● Assignment:
Exact reproduction required: the lines below from the line with "27 Å³ per atom |" to the line with "electron masses |", both ends included, and no others.

[Saved entries]
==================================================

| compound | space group | case | lab value | functional | remark | result |
|---|---|---|---|---|---|---|
| AuAgCl6 | P312 | at 1.5 GPa | - | hybrid DFT (HSE06) | - | lattice constant a 6.107 Å; lattice constant c 5.818 Å; density 4.573 g/cm³; mean distance to the nearest neighbour 2.373 Å; shortest distance from Ag to its first shell of neighbours 2.664 Å; longest distance from Ag to its first shell of neighbours 2.664 Å |
| TcOF4 | C2/c | - | - | r2SCAN+rVV10 | doubtful: two programs disagree under rVV10 | energy of formation -2.1 eV per atom |
| Pb1 Pd5 Sn1 | P4/mmm | - | - | DFT (r2SCAN) | - | density 11.35 g/cm³; mean distance to the nearest neighbour 2.779 Å; lattice constant a 4.052 Å; lattice constant c 7.644 Å; mean distance from the Pb site to its 8 nearest neighbours 2.771 Å |
| Fe9 Ge1 | C2/m | +1.6% uniaxial strain along [001] | - | DFT (PBEsol) | - | spin polarisation near the Fermi level -6.11 %; largest spin moment on one atom 2.416 μB; energy relative to the unstrained cell 2.908 meV/atom; uniaxial stress, positive in tension 4.910 GPa |
| W | Pm-3n | - | a = 5.051 Å (β-W (A15)), density = 19.1 g/cm³ (β (A15, Cr3Si type), pycnometric) | DFT (r2SCAN) | - | lattice constant a 5.053 Å; density 18.92 g/cm³; mean distance to the nearest neighbour 2.601 Å; shortest distance from W to another atom 2.527 Å |
| Au3 In3 Ni2 Pd4 | P3m1 | - | - | DFT (r2SCAN) | - | density of states within about 0.4 eV of the Fermi level 0.527 states/eV per atom |
| Mg2 O3 Te2 Zn3 | P1 | - | - | hybrid DFT (HSE06) | - | computed smallest direct gap 1.709 eV |
| S5 Se2 Te1 Zn8 | P3m1 | +1.5% biaxial strain in the (0001) plane, other dimensions held | - | DFT (r2SCAN) | - | computed band gap 0.7 eV |
| GeSn3TeSe3 | Imma | Imma order with 42% unlike pairs | - | DFT (r2SCAN) | - | volume 27 Å³ per atom |
| Co1 Cu2 Ni4 | C2/m | - | - | DFT (PBEsol) | - | density of states within about 0.2 eV of the Fermi level 1.174 states/eV per atom; spin polarisation near the Fermi level -68.88 %; shear modulus (Hill average) 93.24 GPa; Young's modulus (Hill average) 244.0 GPa; largest spin moment on one atom 1.710 μB; Poisson's ratio (Hill average) 0.308 |
| Hf1 Pd8 | I4/mmm | - | - | DFT (r2SCAN) | - | volume 15 Å³ per atom |
| C4H6I2N2Zn | Cmcm | - | volume = 17.37 Å³/atom (220 K, diffraction) | rVV10 | - | volume 17 Å³ per atom |
| Hf1 Pb1 S3 | R3c | - | - | DFT (PBEsol) | - | hole mass (harmonic mean over directions) 0.606 m_e |
| TiMo2TaSi4 | Pmm2 | +2.4% biaxial strain in the (100) plane | - | vdW-DF3-opt1 | - | computed band gap 0.0 eV |
| Br1 Cl4 Cs2 I1 Rh1 | I4mm | - | - | MACE-MPA-0 (machine-learned potential) | doubtful: it relaxed to a cell whose proportions differ from the given one's by over 8% | bulk modulus 9 GPa |
| Ag2 Al1 Ga1 Ge1 O6 | C2 | - | - | DFT (r2SCAN) | - | onset of strong absorption (10 per μm) 4.335 eV; reflectance at 589 nm 11.98 %; refractive index at 589 nm 2.059; extinction coefficient at 589 nm 0.001; refractive index at 193 nm 1.695; extinction coefficient at 193 nm 0.984 |
| As6 Au8 Ba4 Bi1 Sn1 | I-42m | - | - | DFT (r2SCAN) | - | density 9.908 g/cm³; mean distance to the nearest neighbour 2.823 Å; lattice constant a 6.668 Å; lattice constant c 21.88 Å; mean distance from the Au site to its first shell of neighbours 2.749 Å |
| Cd3 S3 Sn1 Te1 | Amm2 | on the lattice of Pb3SnS3Te | - | DFT (LDA) | - | density of states within about 0.2 eV of the Fermi level 0.078 states/eV per atom |
| Sn1 Ta1 W2 | Ama2 | - | - | N12 | - | volume 17 Å³ per atom |
| Ca2 F1 O3 Sc1 | P4/nmm | - | - | DFT (r2SCAN) | - | mean electron mass 0.51 electron masses |
| Hg4 Mg3 Se7 | R3m | - | - | DFT (LDA) | doubtful: it includes the strain energy of another functional's geometry | energy of formation -0.6 eV per atom |
| Ba2Au3Ge | Imm2 | - | - | DFT (r2SCAN) | - | volume 29 Å³ per atom |
| Mo13 V3 | Amm2 | - | - | DFT (PBEsol) | - | density of states within about 0.4 eV of the Fermi level 0.570 states/eV per atom |
| Al6 Mo1 Ti1 | C2/m | - | - | DFT (r2SCAN) | - | density 4.193 g/cm³; mean distance to the nearest neighbour 2.679 Å; lattice constant a 9.231 Å; lattice constant b 3.775 Å; lattice constant c 7.623 Å; β of the conventional cell 114.3 ° |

==================================================

● Exercise output:
| GeSn3TeSe3 | Imma | Imma order with 42% unlike pairs | - | DFT (r2SCAN) | - | volume 27 Å³ per atom |
| Co1 Cu2 Ni4 | C2/m | - | - | DFT (PBEsol) | - | density of states within about 0.2 eV of the Fermi level 1.174 states/eV per atom; spin polarisation near the Fermi level -68.88 %; shear modulus (Hill average) 93.24 GPa; Young's modulus (Hill average) 244.0 GPa; largest spin moment on one atom 1.710 μB; Poisson's ratio (Hill average) 0.308 |
| Hf1 Pd8 | I4/mmm | - | - | DFT (r2SCAN) | - | volume 15 Å³ per atom |
| C4H6I2N2Zn | Cmcm | - | volume = 17.37 Å³/atom (220 K, diffraction) | rVV10 | - | volume 17 Å³ per atom |
| Hf1 Pb1 S3 | R3c | - | - | DFT (PBEsol) | - | hole mass (harmonic mean over directions) 0.606 m_e |
| TiMo2TaSi4 | Pmm2 | +2.4% biaxial strain in the (100) plane | - | vdW-DF3-opt1 | - | computed band gap 0.0 eV |
| Br1 Cl4 Cs2 I1 Rh1 | I4mm | - | - | MACE-MPA-0 (machine-learned potential) | doubtful: it relaxed to a cell whose proportions differ from the given one's by over 8% | bulk modulus 9 GPa |
| Ag2 Al1 Ga1 Ge1 O6 | C2 | - | - | DFT (r2SCAN) | - | onset of strong absorption (10 per μm) 4.335 eV; reflectance at 589 nm 11.98 %; refractive index at 589 nm 2.059; extinction coefficient at 589 nm 0.001; refractive index at 193 nm 1.695; extinction coefficient at 193 nm 0.984 |
| As6 Au8 Ba4 Bi1 Sn1 | I-42m | - | - | DFT (r2SCAN) | - | density 9.908 g/cm³; mean distance to the nearest neighbour 2.823 Å; lattice constant a 6.668 Å; lattice constant c 21.88 Å; mean distance from the Au site to its first shell of neighbours 2.749 Å |
| Cd3 S3 Sn1 Te1 | Amm2 | on the lattice of Pb3SnS3Te | - | DFT (LDA) | - | density of states within about 0.2 eV of the Fermi level 0.078 states/eV per atom |
| Sn1 Ta1 W2 | Ama2 | - | - | N12 | - | volume 17 Å³ per atom |
| Ca2 F1 O3 Sc1 | P4/nmm | - | - | DFT (r2SCAN) | - | mean electron mass 0.51 electron masses |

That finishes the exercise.